Feels like similar issue https://ci.adoptopenjdk.net/job/Test_openjdk8_hs_extended.openjdk_aarch64_linux/85/

sophia-guo avatar Sep 02 '22 18:09 sophia-guo

java/lang/invoke/lambda/LambdaFileEncodingSerialization.java isn't excluded in jdk20 and casued this problem. Will exclude and test-docker-ubuntu2004-armv8l-3 need to reconfigure and restart as before @sxa ?

sophia-guo avatar Mar 13 '23 21:03 sophia-guo

I had presumed that going forward, this PR https://github.com/adoptium/aqa-tests/pull/4344 should avoid this problem ?

smlambert avatar Mar 14 '23 00:03 smlambert

I had presumed that going forward, this PR https://github.com/adoptium/aqa-tests/pull/4344 should avoid this problem ?

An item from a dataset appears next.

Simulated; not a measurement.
{"formula": "Ba3GeO5", "space_group": "P4/ncc", "property": "refractive index and optical absorption", "method": {"name": "r²SCAN by independent particles, moved to HSE06's gap, without excitons, local fields, phonons or spin–orbit coupling", "program": "dft", "known_error": "In our tests on 54 crystals with direct gaps over 1.2 eV, it missed the refractive index measured below the gap by 3% on average, while Abbe numbers were about a quarter too high, and absorption near the edge was often only half the measured."}, "notes": ["The remaining notes are on the crystal's structure and ground state.", "The gap in r²SCAN is typically 20 to 30% too narrow, by our tests."], "structure": {"origin_choice": 2, "cell": {"a": 7.339, "c": 11.675}, "sites": [["Ba", "4c", 0.25, 0.25, -0.0009], ["Ba", "8f", 0.066, 0.934, 0.25], ["Ge", "4b", 0.75, 0.25, 0], ["O", "4c", 0.25, 0.25, 0.2752], ["O", "16g", 0.0985, 0.6356, 0.4074]], "relaxed_in": "r²SCAN", "starting_structure": "a calculated one from the Materials Project"}, "values": {"refractive_index_at_long_wavelengths": 1.88, "electronic_permittivity": 3.52, "refractive_index_at_589_nm": 1.91, "refractive_index_at_589_nm_by_polarisation": {"across c": 1.9, "along c": 1.91}, "birefringence_at_long_wavelengths": 0.011, "birefringence_at_589_nm": 0.011, "abbe_number": 42, "onset_of_direct_absorption_at_1_per_μm_eV": 5.35, "onset_above_band_gap_eV": 0.68, "onset_of_direct_absorption_at_10_per_μm_eV": 6.35, "direct_absorption_at_589_nm_per_μm": 0, "efficiency_of_an_ideal_solar_cell_0.5_μm_thick_by_direct_absorption_percent": 0.0}, "measured": ["Measured on Ba3GeO5 (tetragonal): refractive index 1.91 (at 589 nm, greatest principal value).", "Measured on Ba3GeO5 (tetragonal): refractive index 1.9 (at 589 nm, least principal value)."], "ground_state": {"method": "r²SCAN", "program": "dft", "energy_above_hull_meV_per_atom": 0, "magnetic_order": "none"}, "notes_on_the_results": {"notes": ["Every transition is moved up by 0.90 eV, which makes the least direct gap 4.68 eV, as in HSE06. That is also its band gap.", "The transition across r²SCAN's least direct gap, at Γ, is weak: its Kane energy 2|p|²/m is 0.23 eV, as a mean over polarisations (0.34 across c and 0.00 along c). That is summed over the 4 transitions within about 0.03 eV of the lowest. The first transition at that point whose mean Kane energy is 1 eV or more lies 1.10 eV higher.", "Direct absorption that is under 1 per μm, but can still matter in a thick piece, begins at the least direct gap of 4.68 eV.", "Some polarisation reaches 1 per μm at 5.28 eV, and at 5.44 eV all of them do, a spread of 0.16 eV. By axis, it is first reached at 5.44 eV across c and 5.28 eV along c. In between, the strongest absorption falls back to 1.2 per μm, at 5.40 eV.", "Up to 12 eV, the mean ε₂, smoothed, has peaks of 6.7 at 8.1 eV and 3.5 at 10.4 eV.", "The onsets share the error of HSE06's gap. In our tests on crystals other than halides to which it gave 4 to 6 eV, HSE06 missed 14 measured band gaps by 0.4 eV on average, nearly always too narrow, and 28 edges of absorption by as much, either way."]}, "run_times": {"this_property": ["HSE06 single point with band energies (36 atoms, 8 k-points, bands at 2 k-points): 34 s on 16 vCPUs (AMD EPYC).", "r²SCAN single point with independent-particle optics (36 atoms, 36 k-points, 185 empty bands): 15 min on 16 vCPUs (AMD EPYC).", "r²SCAN single point with independent-particle optics (36 atoms, 36 k-points, 1 k-point for the optics, 128 empty bands): 52 s on 4 vCPUs (AMD EPYC).", "Together these used 4.2 vCPU-hours."]}}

According to https://ci.adoptium.net/job/Test_openjdk20_hs_sanity.openjdk_aarch64_linux/76/ & https://ci.adoptium.net/job/Test_openjdk20_hs_sanity.openjdk_aarch64_linux/77/, the issue still stays.

sophia-guo avatar Mar 14 '23 20:03 sophia-guo

It happened in https://github.com/adoptium/aqa-tests/blob/master/buildenv/jenkins/openjdk_tests#L314. I can try the same rm -rf here to see if it works https://ci.adoptium.net/job/Test_openjdk20_hs_sanity.openjdk_aarch64_linux/78/console

sophia-guo avatar Mar 14 '23 20:03 sophia-guo

https://ci.adoptium.net/job/Test_openjdk20_hs_sanity.openjdk_aarch64_linux/78/console using this branch https://github.com/adoptium/aqa-tests/compare/master...sophia-guo:openjdk-tests:rm?expand=1 to rerun on the machine test-docker-ubuntu2004-armv8l-3 and didn't hit the issue ERROR: can not delete workspace , did the cleanup has been done on this machine?

sophia-guo avatar Mar 15 '23 03:03 sophia-guo

@sophia-guo I wonder if the wsCleanup attempt needs this?:

notFailBuild: true,

andrew-m-leonard avatar Mar 16 '23 11:03 andrew-m-leonard

@andrew-m-leonard that definitely helps when cleanWs() at the end of the test build. But for this specific issue the error happened at the beginning of the test build, which we need the clean workspace to do the test build.

sophia-guo avatar Mar 16 '23 12:03 sophia-guo

Closing as a workaround has been implemented

sxa avatar Apr 11 '23 12:04 sxa